Victor Cha looks at Olympic politics

3 min read

Behind the hoopla

Victor Cha, director of Asian affairs on the National Security Council from 2004 to 2007 and a former Olin National Security Fellow at Harvard, returned to campus last week (Feb. 14) to talk about the surprisingly forceful “soft power” of sport in the realm of international relations and diplomacy.

Cha, now serving as director of Asian studies at Georgetown University, also defended the Bush administration’s approach to North Korea as more successful, and less hawkish, than it gets credit for.

The Olympic Games have been particularly important in Asia, Cha said, for a number of reasons:

• They’ve rarely been held there.

• Unresolved historical animosities live on within Asia, as they no longer do in Europe. (Cha put it thus: “Everyone wants to beat Japan.”)

• The “pace of development” has been compacted in Asia — development that took centuries in the West has occurred within decades in Asia.

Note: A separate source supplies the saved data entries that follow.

Relaxed structures: C6H6N2O2Te

Biaxial strain was applied to C6H6N2O2Te in the (001) plane. Positive strain is tensile. The atoms and the rest of the lattice relaxed, so that the only stress is the imposed one.

C6H6N2O2Te (P-1), -2% biaxial strain in the (001) plane, relaxed in r2SCAN+D3(BJ):
{"group": "P-1", "cell": {"a": 4.796, "b": 6.05, "c": 13.272, "alpha": 81.84, "beta": 87.44, "gamma": 84.75}, "sites": [["C", "2i", 0.2841, 0.1598, 0.8138], ["C", "2i", 0.301, 0.3535, 0.172], ["C", "2i", 0.4062, 0.5404, 0.6953], ["C", "2i", 0.4496, 0.295, 0.8529], ["C", "2i", 0.4621, 0.7223, 0.6137], ["C", "2i", 0.4791, 0.5035, 0.2091], ["H", "2i", 0.0585, 0.7563, 0.5665], ["H", "2i", 0.0761, 0.6618, 0], ["H", "2i", 0.2108, 0.0061, 0.8531], ["H", "2i", 0.2765, 0.1894, 0.2149], ["H", "2i", 0.2923, 0.9158, 0.4902], ["H", "2i", 0.4784, 0.7463, 0.07], ["N", "2i", 0.1729, 0.4166, 0.0887], ["N", "2i", 0.2602, 0.7853, 0.546], ["O", "2i", 0.0168, 0.2553, 0.0611], ["O", "2i", 0.3109, 0.1894, 0.3948], ["Te", "2i", 0.1688, 0.2875, 0.6695]]}

C6H6N2O2Te (P-1), -2% biaxial strain in the (001) plane, relaxed in rVV10:
{"group": "P-1", "cell": {"a": 4.814, "b": 6.043, "c": 13.312, "alpha": 82.15, "beta": 87.04, "gamma": 85.01}, "sites": [["C", "2i", 0.2819, 0.1535, 0.8134], ["C", "2i", 0.303, 0.3547, 0.1721], ["C", "2i", 0.4058, 0.5378, 0.6946], ["C", "2i", 0.4478, 0.2906, 0.8521], ["C", "2i", 0.4614, 0.7205, 0.6132], ["C", "2i", 0.4803, 0.5065, 0.2098], ["H", "2i", 0.0561, 0.7542, 0.5665], ["H", "2i", 0.0744, 0.6656, 0.0006], ["H", "2i", 0.2069, 0.9991, 0.8529], ["H", "2i", 0.2797, 0.1889, 0.2146], ["H", "2i", 0.2924, 0.9147, 0.4894], ["H", "2i", 0.4804, 0.7501, 0.0708], ["N", "2i", 0.1749, 0.4178, 0.0888], ["N", "2i", 0.2595, 0.7828, 0.5454], ["O", "2i", 0.0198, 0.2512, 0.0605], ["O", "2i", 0.3105, 0.1877, 0.3955], ["Te", "2i", 0.1646, 0.2813, 0.6682]]}

C6H6N2O2Te (P-1), -1% biaxial strain in the (001) plane, relaxed in r2SCAN+D3(BJ):
{"group": "P-1", "cell": {"a": 4.844, "b": 6.11, "c": 13.167, "alpha": 81.52, "beta": 86.84, "gamma": 84.74}, "sites": [["C", "2i", 0.2908, 0.1599, 0.8153], ["C", "2i", 0.301, 0.356, 0.172], ["C", "2i", 0.4082, 0.5396, 0.6958], ["C", "2i", 0.4547, 0.2935, 0.8541], ["C", "2i", 0.4609, 0.7229, 0.6139], ["C", "2i", 0.4767, 0.5053, 0.2085], ["H", "2i", 0.0592, 0.7572, 0.569], ["H", "2i", 0.0749, 0.6606, 0.9989], ["H", "2i", 0.2193, 0.0064, 0.8549], ["H", "2i", 0.2787, 0.1927, 0.2154], ["H", "2i", 0.2892, 0.9192, 0.4916], ["H", "2i", 0.4725, 0.7488, 0.0686], ["N", "2i", 0.1717, 0.4186, 0.0889], ["N", "2i", 0.2583, 0.7884, 0.5477], ["O", "2i", 0.0175, 0.2579, 0.0625], ["O", "2i", 0.314, 0.1896, 0.3961], ["Te", "2i", 0.1742, 0.2888, 0.6704]]}

C6H6N2O2Te (P-1), -1% biaxial strain in the (001) plane, relaxed in rVV10:
{"group": "P-1", "cell": {"a": 4.862, "b": 6.104, "c": 13.196, "alpha": 82.0, "beta": 86.29, "gamma": 85.01}, "sites": [["C", "2i", 0.2882, 0.1549, 0.8147], ["C", "2i", 0.3031, 0.3565, 0.1717], ["C", "2i", 0.4077, 0.5385, 0.6954], ["C", "2i", 0.4524, 0.2902, 0.8532], ["C", "2i", 0.46, 0.7227, 0.614], ["C", "2i", 0.4782, 0.5071, 0.2089], ["H", "2i", 0.0566, 0.7564, 0.5699], ["H", "2i", 0.0736, 0.6644, 0.9997], ["H", "2i", 0.2146, 0.0008, 0.8542], ["H", "2i", 0.2819, 0.1915, 0.2143], ["H", "2i", 0.2897, 0.9188, 0.4914], ["H", "2i", 0.4752, 0.7516, 0.0695], ["N", "2i", 0.1735, 0.4193, 0.0888], ["N", "2i", 0.2576, 0.7874, 0.5479], ["O", "2i", 0.0193, 0.2538, 0.0617], ["O", "2i", 0.3139, 0.1862, 0.3962], ["Te", "2i", 0.1703, 0.2841, 0.6691]]}

C6H6N2O2Te (P-1), +1% biaxial strain in the (001) plane, relaxed in r2SCAN+D3(BJ):
{"group": "P-1", "cell": {"a": 4.942, "b": 6.232, "c": 12.961, "alpha": 80.66, "beta": 85.67, "gamma": 84.73}, "sites": [["C", "2i", 0.3002, 0.3624, 0.1726], ["C", "2i", 0.3045, 0.1584, 0.819], ["C", "2i", 0.4133, 0.5361, 0.6964], ["C", "2i", 0.4604, 0.7218, 0.6137], ["C", "2i", 0.4655, 0.2892, 0.8568], ["C", "2i", 0.471, 0.5104, 0.2075], ["H", "2i", 0.0619, 0.7576, 0.5741], ["H", "2i", 0.0722, 0.6584, 0.9963], ["H", "2i", 0.2365, 0.0055, 0.8595], ["H", "2i", 0.2822, 0.2007, 0.2174], ["H", "2i", 0.2847, 0.925, 0.4944], ["H", "2i", 0.4601, 0.7547, 0.0655], ["N", "2i", 0.1692, 0.4232, 0.0898], ["N", "2i", 0.256, 0.7934, 0.5512], ["O", "2i", 0.019, 0.2631, 0.0661], ["O", "2i", 0.3172, 0.194, 0.3999], ["Te", "2i", 0.1852, 0.2891, 0.6729]]}

C6H6N2O2Te (P-1), +1% biaxial strain in the (001) plane, relaxed in rVV10:
{"group": "P-1", "cell": {"a": 4.961, "b": 6.226, "c": 12.955, "alpha": 81.27, "beta": 85.16, "gamma": 85.0}, "sites": [["C", "2i", 0.3012, 0.1538, 0.8182], ["C", "2i", 0.3021, 0.3628, 0.1726], ["C", "2i", 0.4124, 0.5346, 0.6956], ["C", "2i", 0.4593, 0.7208, 0.6132], ["C", "2i", 0.4628, 0.2863, 0.8558], ["C", "2i", 0.4727, 0.5122, 0.2082], ["H", "2i", 0.0588, 0.7567, 0.5743], ["H", "2i", 0.0717, 0.6619, 0.9972], ["H", "2i", 0.2309, 0.0006, 0.8587], ["H", "2i", 0.2847, 0.9247, 0.4939], ["H", "2i", 0.2848, 0.1997, 0.2166], ["H", "2i", 0.4632, 0.7567, 0.0664], ["N", "2i", 0.1705, 0.4237, 0.0898], ["N", "2i", 0.2548, 0.7922, 0.5509], ["O", "2i", 0.0196, 0.2593, 0.0654], ["O", "2i", 0.3168, 0.192, 0.4007], ["Te", "2i", 0.1806, 0.2841, 0.6709]]}

C6H6N2O2Te (P-1), +2% biaxial strain in the (001) plane, relaxed in r2SCAN+D3(BJ):
{"group": "P-1", "cell": {"a": 4.991, "b": 6.293, "c": 12.874, "alpha": 80.1, "beta": 85.15, "gamma": 84.73}, "sites": [["C", "2i", 0.2995, 0.3655, 0.1729], ["C", "2i", 0.3115, 0.1573, 0.8212], ["C", "2i", 0.4161, 0.5343, 0.6969], ["C", "2i", 0.4605, 0.7212, 0.6137], ["C", "2i", 0.4679, 0.5131, 0.2069], ["C", "2i", 0.4712, 0.2867, 0.8583], ["H", "2i", 0.0637, 0.7578, 0.5766], ["H", "2i", 0.0708, 0.6573, 0.9949], ["H", "2i", 0.2456, 0.0045, 0.8622], ["H", "2i", 0.2827, 0.9278, 0.496], ["H", "2i", 0.2834, 0.2047, 0.2186], ["H", "2i", 0.4535, 0.758, 0.0639], ["N", "2i", 0.1679, 0.4254, 0.0902], ["N", "2i", 0.2553, 0.7956, 0.553], ["O", "2i", 0.0198, 0.2657, 0.068], ["O", "2i", 0.3185, 0.196, 0.4018], ["Te", "2i", 0.1905, 0.2891, 0.6745]]}

C6H6N2O2Te (P-1), +2% biaxial strain in the (001) plane, relaxed in rVV10:
{"group": "P-1", "cell": {"a": 5.01, "b": 6.286, "c": 12.853, "alpha": 80.84, "beta": 84.56, "gamma": 85.0}, "sites": [["C", "2i", 0.3012, 0.3663, 0.1728], ["C", "2i", 0.3088, 0.1526, 0.8194], ["C", "2i", 0.4145, 0.5336, 0.6961], ["C", "2i", 0.4592, 0.7209, 0.6134], ["C", "2i", 0.4691, 0.2834, 0.8566], ["C", "2i", 0.4695, 0.5149, 0.2078], ["H", "2i", 0.0602, 0.758, 0.5773], ["H", "2i", 0.0711, 0.6605, 0.9956], ["H", "2i", 0.2408, 0.9991, 0.8599], ["H", "2i", 0.2829, 0.9283, 0.4957], ["H", "2i", 0.286, 0.2041, 0.2175], ["H", "2i", 0.4553, 0.7614, 0.0656], ["N", "2i", 0.1688, 0.4263, 0.0903], ["N", "2i", 0.2539, 0.7959, 0.5532], ["O", "2i", 0.0198, 0.2622, 0.0674], ["O", "2i", 0.3176, 0.1943, 0.4028], ["Te", "2i", 0.1853, 0.2855, 0.672]]}

C6H6N2O2Te (P-1), +2% biaxial strain in the (001) plane, other dimensions held, relaxed in r2SCAN+D3(BJ):
{"group": "P-1", "cell": {"a": 4.991, "b": 6.298, "c": 13.07, "alpha": 80.93, "beta": 86.3, "gamma": 84.76}, "sites": [["C", "2i", 0.2964, 0.3614, 0.1729], ["C", "2i", 0.307, 0.168, 0.8154], ["C", "2i", 0.4167, 0.5423, 0.6959], ["C", "2i", 0.4622, 0.7269, 0.6146], ["C", "2i", 0.4678, 0.5059, 0.2087], ["C", "2i", 0.4679, 0.2958, 0.854], ["H", "2i", 0.065, 0.7647, 0.5763], ["H", "2i", 0.0741, 0.6566, 0.9958], ["H", "2i", 0.2395, 0.0167, 0.8549], ["H", "2i", 0.2764, 0.202, 0.2171], ["H", "2i", 0.2839, 0.9293, 0.4972], ["H", "2i", 0.4578, 0.7489, 0.0689], ["N", "2i", 0.1668, 0.4225, 0.0904], ["N", "2i", 0.2564, 0.8007, 0.5539], ["O", "2i", 0.0154, 0.2656, 0.0663], ["O", "2i", 0.3168, 0.1921, 0.3995], ["Te", "2i", 0.1882, 0.2999, 0.6706]]}

C6H6N2O2Te (P-1), +2% biaxial strain in the (001) plane, other dimensions held, relaxed in rVV10:
{"group": "P-1", "cell": {"a": 5.01, "b": 6.292, "c": 13.072, "alpha": 81.47, "beta": 85.8, "gamma": 85.02}, "sites": [["C", "2i", 0.2968, 0.363, 0.1734], ["C", "2i", 0.3051, 0.1621, 0.8148], ["C", "2i", 0.4173, 0.5394, 0.6948], ["C", "2i", 0.4623, 0.7246, 0.6138], ["C", "2i", 0.4664, 0.2919, 0.853], ["C", "2i", 0.4682, 0.5088, 0.2096], ["H", "2i", 0.0628, 0.7626, 0.5767], ["H", "2i", 0.0745, 0.6598, 0.9962], ["H", "2i", 0.2357, 0.0104, 0.8542], ["H", "2i", 0.2768, 0.2024, 0.2172], ["H", "2i", 0.2841, 0.9284, 0.4967], ["H", "2i", 0.4597, 0.7517, 0.0698], ["N", "2i", 0.1674, 0.4235, 0.0907], ["N", "2i", 0.256, 0.7986, 0.5536], ["O", "2i", 0.0148, 0.2623, 0.0662], ["O", "2i", 0.3149, 0.1918, 0.401], ["Te", "2i", 0.1853, 0.2934, 0.6687]]}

• Each Asian Summer Olympics so far has been connected to a particular historical turning point: The Tokyo Games of 1964 were a “coming-out” party for postwar Japan; the 1988 Seoul Olympics marked — arguably precipitated — South Korea’s transition to civilian democracy.

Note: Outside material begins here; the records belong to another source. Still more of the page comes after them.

Relaxed structures: Y4HfN5

In Y4HfN5, a fraction x of the N atoms was replaced by C. Every composition used one cell of 10 atoms with 5 of these sites, and the atoms and the lattice relaxed.

Y4HfN5 (I4/m), relaxed in GAM (VASP):
{"group": "I4/m", "cell": {"a": 7.65, "c": 4.845}, "sites": [["Hf", "2b", 0, 0, 0.5], ["N", "2a", 0, 0, 0], ["N", "8h", 0.0943, 0.2832, 0.5], ["Y", "8h", 0.1009, 0.2991, 0]]}

Y4HfCN4 (I4/m), relaxed in PBEsol (VASP):
{"group": "I4/m", "cell": {"a": 7.61, "c": 4.787}, "sites": [["C", "2a", 0, 0, 0], ["Hf", "2b", 0, 0, 0.5], ["N", "8h", 0.0939, 0.2861, 0.5], ["Y", "8h", 0.1015, 0.3004, 0]]}

Y4HfCN4 (I4/m), relaxed in GAM (VASP):
{"group": "I4/m", "cell": {"a": 7.721, "c": 4.849}, "sites": [["C", "2a", 0, 0, 0], ["Hf", "2b", 0, 0, 0.5], ["N", "8h", 0.0937, 0.286, 0.5], ["Y", "8h", 0.1021, 0.2991, 0]]}

Y4HfC3N2 (Cm), relaxed in PBEsol (VASP):
{"group": "Cm", "cell": {"a": 10.885, "b": 4.866, "c": 7.684, "beta": 134.84}, "sites": [["C", "2a", 0.0933, 0.5, 0.3759], ["C", "2a", 0.2826, 0.5, 0.1905], ["C", "2a", 0.4082, 0, 0.627], ["Hf", "2a", 0.4956, 0, 0.9987], ["N", "2a", 0.2167, 0, 0.8104], ["N", "2a", 0.4966, 0.5, 0.9973], ["Y", "2a", 0.0989, 0, 0.3983], ["Y", "2a", 0.2061, 0.5, 0.8017], ["Y", "2a", 0.2899, 0, 0.1885], ["Y", "2a", 0.4089, 0.5, 0.6116]]}

Y4HfC3N2 (Cm), relaxed in GAM (VASP):
{"group": "Cm", "cell": {"a": 11.019, "b": 4.952, "c": 7.77, "beta": 134.83}, "sites": [["C", "2a", 0.093, 0.5, 0.3751], ["C", "2a", 0.2822, 0.5, 0.1897], ["C", "2a", 0.4087, 0, 0.6287], ["Hf", "2a", 0.4964, 0, 0.9996], ["N", "2a", 0.217, 0, 0.8109], ["N", "2a", 0.4966, 0.5, 0.9971], ["Y", "2a", 0.0994, 0, 0.3983], ["Y", "2a", 0.2059, 0.5, 0.8017], ["Y", "2a", 0.2895, 0, 0.1879], ["Y", "2a", 0.4082, 0.5, 0.611]]}

Y4HfC4N (I4/m), relaxed in PBEsol (VASP):
{"group": "I4/m", "cell": {"a": 7.738, "c": 4.921}, "sites": [["C", "8h", 0.0921, 0.2809, 0.5], ["Hf", "2b", 0, 0, 0.5], ["N", "2a", 0, 0, 0], ["Y", "8h", 0.0943, 0.2931, 0]]}

Y4HfC4N (I4/m), relaxed in GAM (VASP):
{"group": "I4/m", "cell": {"a": 7.827, "c": 5.007}, "sites": [["C", "8h", 0.0923, 0.2802, 0.5], ["Hf", "2b", 0, 0, 0.5], ["N", "2a", 0, 0, 0], ["Y", "8h", 0.0943, 0.2929, 0]]}

Y4HfC5 (I4/m), relaxed in r2SCAN (VASP):
{"group": "I4/m", "cell": {"a": 7.897, "c": 4.967}, "sites": [["C", "2a", 0, 0, 0], ["C", "8h", 0.0879, 0.2799, 0.5], ["Hf", "2b", 0, 0, 0.5], ["Y", "8h", 0.1012, 0.2981, 0]]}

Y4HfC5 (I4/m), relaxed in PBEsol (VASP):
{"group": "I4/m", "cell": {"a": 7.816, "c": 4.915}, "sites": [["C", "2a", 0, 0, 0], ["C", "8h", 0.0886, 0.2809, 0.5], ["Hf", "2b", 0, 0, 0.5], ["Y", "8h", 0.1005, 0.2984, 0]]}

Y4HfC5 (I4/m), relaxed in GAM (VASP):
{"group": "I4/m", "cell": {"a": 7.908, "c": 4.988}, "sites": [["C", "2a", 0, 0, 0], ["C", "8h", 0.0885, 0.2808, 0.5], ["Hf", "2b", 0, 0, 0.5], ["Y", "8h", 0.1009, 0.298, 0]]}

On a more mundane note, Cha explained why major plumbing upgrades were likely to be in Beijing’s future, with Korean help. South Korea hosted the World Cup in 2002. In advance of the competition, a toilet technology summit was held. The goal was to avoid scaring international visitors with Asian-style squat toilets and to make Korea the world leader in sanitation technology.

This, Cha suggested, will put South Korea in a good position to help the Chinese through a similar transition. He cited other instances where South Korea has benefited from similar openings provided by sporting events. During the Seoul Olympics, the Koreans “went out of their way to solicit the Soviets,” who in 1984 had boycotted the Los Angeles Olympics. Seoul’s overtures eventually paid off in normalization of diplomatic relations.

But earlier in the 1980s, South Korea had an opportunity to experience what Cha called the “catch-22” of illiberal regimes that seek to host international sporting events: Once they are awarded the Olympics, they find they really do have to embrace the liberal values of the Olympic ideal — or risk humiliation on the world stage.

“South Korea was the quintessential case of sport and political change,” Cha said. Seoul won the games in 1981. But during the military crackdown of the ensuing years, Cha said, “There was real concern about losing the Olympics.” New York, Berlin, and Los Angeles offered themselves as alternative sites if needed. The new leader, Roh Tae Woo, “personally internalized a lot of concerns about this catch-22,” Cha said, and took action. “The results we all know — the democratic transition of 1987.”

“Australia has parlayed sport into international prestige as no other country has done,” Cha said, calling it “a country that punches way above their weight — they take their sports very seriously.”

In 1993, Australia beat out China for the right to host the 2000 Summer Games.

“Ideationally, it was no contest.” The international business community was hoping that Summer Games in China would let them establish a foothold in the populous nation. “But in 1993 China was all about Tiananmen Square,” he said, referring to the 1989 massacre.

Cha’s talk was titled “Beyond the Final Score: The Politics of Sport.” He spoke in the Tsai Auditorium. F. Ezra Vogel, Henry Ford II Research Professor of the Social Sciences, introduced him and moderated the discussion.